Heard That
By ROBERT BIRNBAUM
TOUCH AND GO
By Studs Terkel
288 pages. New Press. $24.95.
Oral historian and
raconteur Louis "Studs" Terkel, 95, signed a three-contract book with
his perennial publisher, The New Press' André Schiffrin, just a few years ago, when most people his age would
hesitate to buy green bananas. That was just one of many indicators of Studs’s
indominitabilty and imperviousness to the ticking clock. In one of Studs' few
bows to human vulnerability, the title of his new opus, Touch and Go, A Memoir, is taken from Dylan Thomas:
And every evening at sun-down
I ask a blessing on the town
For whether we last the night or no
I’m sure it’s always touch and go.
This tome being one of those above mentioned contractual obligations—a memoir,
albeit an odd one—he spends, in classic Terkel style, more ink on other people than
on himself. "I have, after a fashion, been celebrated for having
celebrated the lives of the uncelebrated among us; for lending voice to the
face in the crowd." What it's true that this celebration has led to
numerous prestigious accolades, including a Pulitzer Prize for the Good War, I've long wondered why it took
the Academy of Arts and Letters until the 21st century to extend Studs Terkel a
membership. As a Chicago expatriate, I have the feeling that well-deserved
attention has eluded many of that city’s great talents—Nelson Algren, Curtis
Mayfield, and Mike Royko to name a few.
The son of a Russian-immigrant-tailor-turned-hotelier, Studs was transplanted
from New York to Chicago at an early age, and his love affair with that great
Midwestern metropolis has stayed white hot throughout the years. Starting with
the experiences he gathered at his family’s 50-room boarding house/hotel on the
near west side of Chicago, where he listened watched and chatted with the
occupants, Terkel has advanced a kind of oral history that practiced by only a
few enlightened individuals (Zora Neal Hurston, for one). Terkel quotes Brecht
to explicate : "When Caesar conquered Gaul, was there not even a cook in
the army? When the Armada sank, we read that King Phillip wept. Were there no
other tears?"
So you see, for Studs Terkel, oral history is about who shed the other tears
and laughed the other laughs.
And a dozen books (most bestsellers) of oral history, beginning with Division Street: America, and including The Great Divide: Second Thoughts on the
American Dream, Hard Times, and Working:
People Talk About What they Do All Day and How They Feel About What they Do, are
ample exhibitions of what Margaret Atwood intends with her uncanny suggestion,
“By now the man requires an
adjective of his own... Terkelesque.”
Touch and Go is completely
Terkelesque, much more conversational and impressionistic than what passes for
conventional memoirizing. His 1977, Talking
to Myself A Memoir of My Times, is more straightforward rendering of his
amazing life. In both books he recalls sitting on his father’s shoulders at a
1918 Armistice Day Parade. He takes us back to listening on Chicago's WGN to
Clarence Darrow and William Jennings Bryan arguing at the Scopes trial in 1925.

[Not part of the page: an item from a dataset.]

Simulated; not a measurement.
{"series": "Knocking atoms off a rearranged form of α-cristobalite SiO₂(101) with NH₂, along the normal", "what_changes": "the kicked atoms", "about": "These values are gathered from the members' own records, and the series may have further members that aren't given here. A pair of members is compared in the methods that have both. The methods disagree on it if two put it in opposite orders, each by more than any stated margin, and it's otherwise too close to tell if one is within that margin. Signs are counted likewise. A percentage is null where the mean size is within the margin. Agreement between methods doesn't show that they're right.", "quantities": [{"quantity": "the least kick that takes it off, in eV", "methods_and_checks": ["Molecular dynamics in r²SCAN in VASP, on few k-points, with each threshold found to within 3%. Where surfaces are compared, each has one site, chosen for its few bonds to the host, and beside a foreign atom if any is. A group's atoms all get the same velocity, and the threshold for a recoil of just one of them could be quite different. A sample was searched again in other functionals. Its check against three measured thresholds is pending. The one that has ended, for S off monolayer MoS₂, is 6.35 eV, 8% under the 6.9 that was fitted to electron-beam damage (Speckmann et al., 2023). A threshold's largest part is the energy to free an atom, which was checked by 24 elements' cohesive energies, without zero-point or spin–orbit terms. In r²SCAN those are a mean of 0.36 eV (6%) off, and the differences between elements 0.51 eV (25%), of which 94% have the right sign. That check has no bonds between unlike elements, so a compound's surface is unchecked."], "members": [{"member": "H from atom 53, with 1 bond to N", "r²SCAN": 5.33}, {"member": "NH₂ from atom 51, with 1 bond to Si", "r²SCAN": 6.25}, {"member": "O from atom 48, with 2 bonds to Si", "r²SCAN": 11.7}]}, {"quantity": "the frozen removal energy, in eV", "methods_and_checks": ["In VASP, on few k-points. The energy to take the kicked atoms far away with every atom frozen, theirs and the slab's, as single points on the r²SCAN structure. The slab and the free atoms are each neutral, and each the lowest that a few starting spins led to. The other methods start from r²SCAN's electronic states, and only rVV10 has long-range dispersion. Nothing relaxes, so it's more than a desorption energy. It can't be measured."], "members": [{"member": "H from atom 53, with 1 bond to N", "r²SCAN": 5.1, "r²SCAN+rVV10": 5.12, "PBEsol": 5.43, "RPBE": 5.01, "HSE06": 5.17}, {"member": "NH₂ from atom 51, with 1 bond to Si", "r²SCAN": 5.19, "r²SCAN+rVV10": 5.29, "PBEsol": 5.57, "RPBE": 4.8, "HSE06": 5.24}, {"member": "O from atom 48, with 2 bonds to Si", "r²SCAN": 9.48, "r²SCAN+rVV10": 9.54, "PBEsol": 9.66, "RPBE": 8.74, "HSE06": 9.26}], "agreement": {"margin": 0.1, "all methods": {"on_each_member's_sign": {"agree": 3, "disagree": 0}, "on_each_pair's_order": {"agree": 2, "disagree": 1}}, "r²SCAN+rVV10 against r²SCAN": {"on_each_member's_sign": {"agree": 3, "disagree": 0}, "on_each_pair's_order": {"agree": 2, "disagree": 0, "too_close_to_tell": 1}, "mean_difference": 0.06, "mean_absolute_difference_as_percent_of_the_mean_size": 0.9, "mean_absolute_difference_in_changes_between_members_as_percent_of_their_mean_size": 1.8}, "PBEsol against r²SCAN": {"on_each_member's_sign": {"agree": 3, "disagree": 0}, "on_each_pair's_order": {"agree": 2, "disagree": 0, "too_close_to_tell": 1}, "mean_difference": 0.297, "mean_absolute_difference_as_percent_of_the_mean_size": 4.5, "mean_absolute_difference_in_changes_between_members_as_percent_of_their_mean_size": 4.6}, "RPBE against r²SCAN": {"on_each_member's_sign": {"agree": 3, "disagree": 0}, "on_each_pair's_order": {"agree": 2, "disagree": 0, "too_close_to_tell": 1}, "mean_difference": -0.407, "mean_absolute_difference_as_percent_of_the_mean_size": 6.2, "mean_absolute_difference_in_changes_between_members_as_percent_of_their_mean_size": 14.8}, "HSE06 against r²SCAN": {"on_each_member's_sign": {"agree": 3, "disagree": 0}, "on_each_pair's_order": {"agree": 2, "disagree": 0, "too_close_to_tell": 1}, "mean_difference": -0.0333, "mean_absolute_difference_as_percent_of_the_mean_size": 1.7, "mean_absolute_difference_in_changes_between_members_as_percent_of_their_mean_size": 6.6}}}]}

An unrepentant liberal he reminds us “During the Great Depression there was a
feeling of despair. The people we had chosen to lead us out, Franklin Delano
Roosevelt, and Eleanor, and the colleagues they chose, advocated governmental
intervention as the free market fell on its ass. That gave me hope.” And he
vividly presents learning of FDR’s death—Thursday, April 12, 1945—and leaning
on a lamppost crying. By his own
account, he has been "an eclectic disk jockey; a radio soap opera
gangster; a sports and political commentator; a jazz critic; a pioneer in TV,
Chicago style; an oral historian and a gadfly." He was a lawyer, an actor
and a labor organizer too, and he was blacklisted in the McCarthy era.”
Calvin Trillin, who contributed a preface to the Studs Terkel Reader: My American Century, an excellent anthology of
interviews from eight of his books, understates: “Studs Terkel’s
accomplishments as America’s preeminent listener are all the more remarkable
when you consider the fact he happens to be a prodigious talker. He is, in
other words, a monument to restraint…”
In another one of Terkel’s books,Coming of Age: Growing Up in the Twentieth
Century, he quotes George Bernard Shaw—but you know Studs would have said
it if someone hadn’t already:
I am of the opinion that my life belongs to the whole community and as long as
I live, it is my privilege to do for it what I can. I want to be thoroughly
used up when I die, for the harder I work the more I live. I rejoice in life
for its own sake. Life is no brief candle for me. It is sort of a splendid
torch which I have got hold of for a moment and I want to make it burn as
brightly as possible before handing it on to future generations.